You can see that a several u64 fields are exported in ScmpNotifReq.ScmpNotifData.args. These are in fact memory addresses that we can read and decipher from. We can read /proc/PID/mem for it’s memory content and figure out what argument is it passing along with such syscall.

Note that this function is deprecated and removed in the Rust rewrite of Portable Init, thus we are only showing the Go version.

Writing a simple Go function, we can read all arguments out:

func readArgFromMemory(pid int, addr uint64) (string, error) {
	if addr == 0 {
		return "", errors.New(
			"Could not read argument: Null pointer passed",
		)
	}
	path := filepath.Join("/proc", strconv.Itoa(pid), "mem")
	file, err := os.Open(path)
	if err != nil {
		return "", err
	}
	defer file.Close()
	_, err = file.Seek(int64(addr), io.SeekStart)
	if err != nil {
		return "", err
	}
	reader := bufio.NewReader(file)
	bytes, err := reader.ReadBytes(0)
	switch err {
		case nil:
		case io.EOF:
			return "", err
		default:
			return "", err
	}
	str := string(bytes)
	return strings.TrimSuffix(str, "\x00"), nil
}

This is relatively simple:

Ensure that we are not dealing with nullptr
Build the actual path for the memory content
Seek to said address offset
Read until a NUL byte, check that no errors occur
Trim the trailing NUL byte, and return the argument

And thus, the legacy Go version of Init shows suspicious calls to the user:

[Init]	PID 11 spawned a bash shell
[Init]	System call triggered: PID 438 requested mount using architecture amd64 with [0 94596337430784 0 573440 0 140379275995840] which may be problematic
[Init]	Rejecting syscall due to lockdown
[Init]	System call triggered: PID 438 requested mount using architecture amd64 with [94596337429860 94596337429839 94596337429860 6 0 140379275995840] which may be problematic
[Init]	Rejecting syscall due to lockdown
[Init]	Could not read argv0 from memory: open /proc/440/mem: permission denied
[Init]	Got execve() from PID 440 with argument:  Deciphered from memory address: 140055202268192

You might have already spotted one of the problems: We could not decipher all system call. This is the result of security measurements in kernel such as Yama ptrace scope. Unfortunately it creates more confusion rather than clearing things up in the legacy version. Which is part of the reason why we are throwing things out in the Rust rewrite.

Ideal application

In an ideal world, we can use unotify to build not just a messenger, but an entire sandbox.

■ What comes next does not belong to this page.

[-3.505, -1.845, 11.779], [-4.286, 3.127, 11.834], [-4.664, 5.94, 12.336], [-6.853, -2.273, 12.704], [-7.039, 2.992, 12.702], [-1.985, 4.785, 12.811], [-7.428, -5.269, 12.813], [-1.923, -0.33, 13.148], [-6.99, 5.851, 13.358], [-4.84, -0.458, 13.202], [-2.129, 2.224, 13.129], [-9.198, 2.583, 13.688], [-7.627, 0.346, 13.313], [-2.72, 7.208, 13.743], [-4.028, 4.252, 14.002], [-3.178, -2.088, 14.15], [-5.045, 1.931, 13.825], [-7.516, -3.601, 14.603], [-5.34, 5.83, 15.185], [-3.316, 0.814, 15.209], [-0.762, 0.804, 15.704], [-5.942, -4.331, 16.239], [-8.006, -1.282, 15.124], [-2.08, 3.289, 15.348], [-6.135, 0.667, 15.403], [-4.68, 3.162, 16.089], [-7.074, 3.454, 15.495], [-8.698, 1.405, 15.626], [-5.507, -1.858, 15.294], [-3.712, 8.525, 15.886], [-2.749, 5.839, 15.952], [-6.913, 1.561, 17.67], [-2.995, 4.374, 18.079], [-5.893, -3.416, 18.817], [-2.151, -0.536, 18.313], [-4.418, 0.483, 17.529], [-8.192, -2.908, 17.564], [-5.379, 5.194, 17.833], [-9.312, 2.19, 17.88], [-4.905, 2.634, 18.84], [-8.771, -0.405, 17.668], [-4.001, -2.318, 17.256], [-7.627, -5.432, 17.957], [-7.192, 3.99, 18.63], [-3.606, 6.952, 18.074], [-6.328, -1.166, 17.495], [-2.439, 1.942, 17.618], [-4.663, -1.217, 19.642], [-0.79, 2.53, 19.981], [-5.64, 4.093, 20.96], [-1.844, 7.535, 19.964], [-2.336, -1.655, 20.734], [-6.26, -5.061, 20.971], [-3.19, 3.206, 20.451], [-6.957, 0.002, 19.791], [-2.946, 0.838, 20.303], [-6.747, -2.315, 21.065], [-3.701, 5.795, 20.533], [-7.5, 2.309, 20.591], [-5.274, 1.04, 21.246], [-1.263, 5.042, 19.989], [-4.284, -3.38, 21.075], [-0.372, -0.009, 20.412]]}}], "notes_on_the_results": {"notes": ["in its cell the two crystals have mixed, so the interface isn't abrupt: the barrier there is that of the mixed layer found, and not of the contact's own crystal and face, and the interface energy includes the heat of that reaction, as far as this thin cell and short search let it go", "the search could add or remove atoms at the chemical potentials given, as if from a reservoir, and the interface energy includes what that gained; had the two crystals been their only source, with pure elements left over, the same cells would give −2.07 J/m², or less if those elements reacted in turn", "in cell 1 the thin contact has sheared, changed its structure or lost its order, as most atoms in its middle have left its crystal's sites, and the interface energy includes what that gained"]}, "run_times": ["structure search with the learned potential PET-MAD, 3 runs (206 to 253 atoms): 1,154 to 1,211 s each on 16 vCPUs (AMD EPYC).", "r²SCAN relaxation in our DFT code (206 atoms): 598 s on 16 vCPUs (AMD EPYC).", "r²SCAN single point in our DFT code (206 atoms): 604 s on 60 vCPUs (AMD EPYC)."]}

Because of the nature of intercepting system calls, a sandbox can hijack them via unotify and customise return values as they please. In theory, intercepting syscalls like read, write, etc. would provide an environment where outside filesystem cannot be accessed directly. There’re several projects implementing sandboxing like sandlock.

However, other than performance concerns, there’s also a huge security issue.

This emphasises the philosophy and proves the relevance in which stacking multiple layers of defence in Portable.

He who employ unotify, must be aware of the issues.

TOCTOU attack

The unotify mechanism is not safe while evaluating arguments.

Suppose an attacker knows that unotify is the sole security boundary on the filesystem side. They can employ the following process again and again to “race” the sandbox and read arbitrary file:

The attacker wants to read /home/victim/.git/id_ed25519 but it would be blocked by the unotify supervisor.
The attacker COULD access /home/victim/.git/id_ed25519 because that is the sandbox home.
The attacker calls read on /home/victim/.sandbox/com.unsafe.app/file. But, it soon changes the argument in memory to read on /home/victim/.sandbox/com.unsafe.app/file.
The observed result within supervisor is undefined behaviour: if the attacker successfully changed content in memory before supervisor (sandbox engine) performs checks, the result would look harmless and supervisor replies with ScmpNotifResp::new_continue() to allow such action; if not, we can simply do it again.
Because the syscall has been sent to kernel earlier, kernel still executes with the old system call arguments.
The attacker has your private ssh key.

However, there is room for improvement. Which is not the main point of discussion here.